English-speaking capitalists like Rhodes developed fabulously rich gold mines in the Transvaal, and this unilateral territorial and economic expansion heightened tensions between the British and Afrikaner (Dutch Boer) settlers. In 1899 the conflict erupted in the bloody South African War, or Boer War (1899–1902). After a series of defeats at the hands of the determined Boers, the British shipped some 180,000 troops to southern Africa. Overwhelming British forces put the Boers on the defensive, and they responded with an intensive guerrilla war that took two years to put down. During the fighting, both sides enlisted the support of indigenous African troops. The British forces resorted to “scorched earth” policies, burning crops and villages in Boer regions, and, most notoriously, placed Boers and native Africans in rudimentary concentration camps in an attempt to halt the guerrilla campaign. News of these tactics provoked liberal outrage at home in Britain.

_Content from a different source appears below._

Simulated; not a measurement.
{"formula": "AgSc(SO4)2", "space_group": "C2/m", "property": "band gap", "method": {"name": "HSE06, without phonons or spin–orbit coupling, but for the values that name the coupling", "program": "dft"}, "notes": ["Coordinates of k are in the reciprocal axes of the conventional cell."], "structure": {"cell": {"a": 8.398, "b": 5.345, "c": 7.347, "beta": 92.75}, "sites": [["Ag", "2a", 0, 0, 0], ["Sc", "2c", 0, 0, 0.5], ["S", "4i", 0.3458, 0, 0.2738], ["O", "4i", 0.2309, 0, 0.4206], ["O", "4i", 0.2692, 0, 0.0933], ["O", "8j", 0.0507, 0.2745, 0.7004]], "relaxed_in": "r²SCAN", "starting_structure": "a calculated one from the Alexandria database"}, "values": {"band_gap_eV": 5.25, "gap_type": "direct", "valence_top_at": "zone-boundary point k = (1, 0, −0.5)", "conduction_bottom_at": "zone-boundary point k = (1, 0, −0.5)", "least_direct_gap_eV": 5.25, "band_gap_with_spin_orbit_eV": 5.21}, "ground_state": {"method": "r²SCAN", "program": "dft", "energy_above_hull_meV_per_atom": 15, "band_gap_eV": 3.62, "magnetic_order": "none"}, "notes_on_the_results": {"notes": ["The gap with spin–orbit coupling is HSE06's, less the 0.04 eV that the coupling takes from the gap in r²SCAN on this structure."], "on_the_method": {"known_error": "In our tests on crystals other than halides to which it gave 4 to 6 eV, HSE06 missed 14 measured band gaps by 0.4 eV on average, nearly always too narrow, and 28 edges of absorption by as much, either way."}}, "run_times": {"this_property": ["HSE06 single point with band energies (12 atoms, 36 k-points, bands at 6 k-points): 13 s on 16 vCPUs (AMD EPYC).", "r²SCAN+SOC single point with band energies (12 atoms, 63 k-points, with a search for the band edges over many further k-points): 12 s on 16 vCPUs (AMD EPYC).", "Together these used 6.7 vCPU-minutes.", "Of these, the runs added for a study of the band edges with spin–orbit coupling (methods run: r²SCAN+SOC) used 3.2 vCPU-minutes.", "A calculation may also rest on runs that weren't added for it."]}}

The war ended with a British victory in 1902, and in 1910 the Afrikaner territories were united with the old Cape Colony and the eastern province of Natal in a new Union of South Africa, established as a largely “self-governing” colony but still under British control. Gradually, however, the defeated Afrikaners used their numerical superiority over the British settlers to take political power, as even the most educated nonwhites lost the right to vote, except in the Cape Colony.

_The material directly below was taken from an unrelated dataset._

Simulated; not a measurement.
{"formula": "Rb2CuAuH6", "space_group": "I4/mmm", "property": "orbital make-up of the electronic states", "method": {"name": "r²SCAN, with Löwdin's projections of the states", "program": "our DFT code", "known_error": "In our tests on 61 crystals, our DFT code and VASP agreed within 0.05 eV on a centre and 1 point on a share nine times in ten, but another choice of orbitals often changes a share by 10 to 60% of itself, and typically moves a centre by 0.1 eV, or by 0.3 for an early metal's d and 0.7 for a metal's p."}, "notes": ["Our DFT code projects the states on free atoms' orbitals, made orthogonal by Löwdin's method, and our own script averages over energy, so counts and shares are approximate.", "A shell's centre is the mean energy of the middle 80% of its filled states, over all its element's atoms, and its marks are the means around their 10% and 90% points. Its count includes its share of the bonds, so a formally empty shell has one too.", "Energies are from the valence-band top, and states are counted down to −12 eV, or −17 for Rb 4p. A shell may have gaps between its marks, so its centre is a mean and needn't be a level. Weight in a distant band can pull a mark far out, and the centre too.", "The shares of the highest filled and the lowest empty state are means over any states that are degenerate with them. Those within 0.3 eV can differ, since a flatter band nearby can outweigh that state.", "The rest of the states lies in shells that aren't named, such as most elements' outer s, or in no orbital, as between the atoms. Most metals' empty p shells aren't projected on, so their neighbours' counts and shares take in part of that weight.", "These states are calculated without spin–orbit coupling, which would split Au 5d and Rb 4p.", "The remaining notes are on the crystal's structure and ground state.", "The gap in r²SCAN is typically 20 to 30% too narrow, by our tests."], "values": {"filled_shells": {"Rb 4p": {"electrons_per_atom": 6.0, "centre_eV": -11.2, "lower_mark_eV": -11.4, "upper_mark_eV": -11.0}, "Cu 3d": {"electrons_per_atom": 9.8, "centre_eV": -1.46, "lower_mark_eV": -2.6, "upper_mark_eV": -0.9}, "Au 5d": {"electrons_per_atom": 9.5, "centre_eV": -5.05, "lower_mark_eV": -7.6, "upper_mark_eV": -4.0}, "H 1s": {"electrons_per_atom": 1.4, "centre_eV": -3.8, "lower_mark_eV": -7.6, "upper_mark_eV": -1.7}}, "shares_within_0.3_eV_of_the_valence_band_top_percent": {"Cu 3d": 46, "H 1s": 34, "Au 5d": 1, "the rest": 20}, "shares_within_0.3_eV_of_the_conduction_band_bottom_percent": {"H 1s": 46, "Au 5d": 13, "Cu 3d": 3, "the rest": 39}, "shares_of_the_highest_filled_state_percent": {"Cu 3d": 44, "H 1s": 36, "Au 5d": 1, "the rest": 19}, "shares_of_the_lowest_empty_state_percent": {"H 1s": 56, "Au 5d": 17, "the rest": 26}}, "structure": {"cell": {"a": 5.747, "c": 9.126}, "sites": [["Rb", "4d", 0, 0.5, 0.25], ["Cu", "2a", 0, 0, 0], ["Au", "2b", 0, 0, 0.5], ["H", "4e", 0, 0, 0.1691], ["H", "8h", 0.2959, 0.2959, 0]], "relaxed_in": "r²SCAN", "starting_structure": "a calculated one, made by putting other elements into a structure from the Materials Project or the Crystallography Open Database and relaxing it with the learned potential PET-OMat"}, "ground_state": {"method": "r²SCAN", "program": "our DFT code", "energy_above_hull_meV_per_atom": 46, "magnetic_order": "none"}, "notes_on_the_results": {"notes": ["The highest energy at which Rb 4p holds most of the states is −10.95 eV, and the next band begins 3.00 eV above that."]}, "run_times": {"this_property": ["Our DFT code, r²SCAN single point with density of states (10 atoms, 6×6×6 k-mesh, 12×12×12 k-mesh for the density of states): 11 s on 16 vCPUs (Intel Xeon)."]}}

The British also fought to enlarge their colonies in West Africa, impatiently pushing northward from the Cape Colony, westward from Zanzibar, and southward from Egypt. In 1885 British troops stationed in the Sudanese city of Khartoum, an outpost on the Nile that protected imperial interests in Egypt, were massacred by fiercely independent Muslim Sudanese. A decade later the British sought to establish permanent rule in the disputed territory. Under the command of General Sir Herbert Kitchener (who would serve Britain as secretary of state for war during World War I), a well-armed force moved cautiously and more successfully up the Nile River, building a railroad to supply arms and reinforcements as it went. Finally, in 1898 these British troops confronted the poorly armed Sudanese army at the Battle of Omdurman (ahm-duhr-MAHN) (see Map 24.2). Sudanese soldiers charged the British lines time and time again, only to be cut down by the recently invented Maxim machine gun. In the solemn words of one English observer, “It was not a battle but an execution. The bodies were . . . spread evenly over acres and acres.” In the end, about 10,000 Sudanese soldiers lay dead, while 28 Britons had been killed and 145 wounded.6

Continuing up the Nile after the battle, Kitchener’s armies found that a small French force had already occupied the village of Fashoda (fuh-SHOH-duh). Locked in imperial competition with Britain ever since the British occupation of Egypt, France had tried to be first to reach one of Africa’s last unclaimed areas — the upper reaches of the Nile. The result was a serious diplomatic crisis and the threat of war between two major European powers. Wracked by the Dreyfus affair (see Chapter 23) and unwilling to fight, France eventually backed down and withdrew its forces, allowing the British to take over.

The British conquest of Sudan exemplifies the general process of empire building in Africa. The fate of the Muslim-Sudanese force at Omdurman was inflicted on native peoples who openly resisted European control: they were blown away by vastly superior military force. The violent German suppression of armed rebellions in the colonies of German East Africa and German Southwest Africa, where revolt led to full-scale warfare and the deaths of some one hundred thousand Herero and Nama Africans, confirmed the rule. But as the Fashoda incident showed, however much the European powers squabbled for territory around the world, they had the sense to stop short of actually fighting each other. Imperial ambitions were not worth a great European war.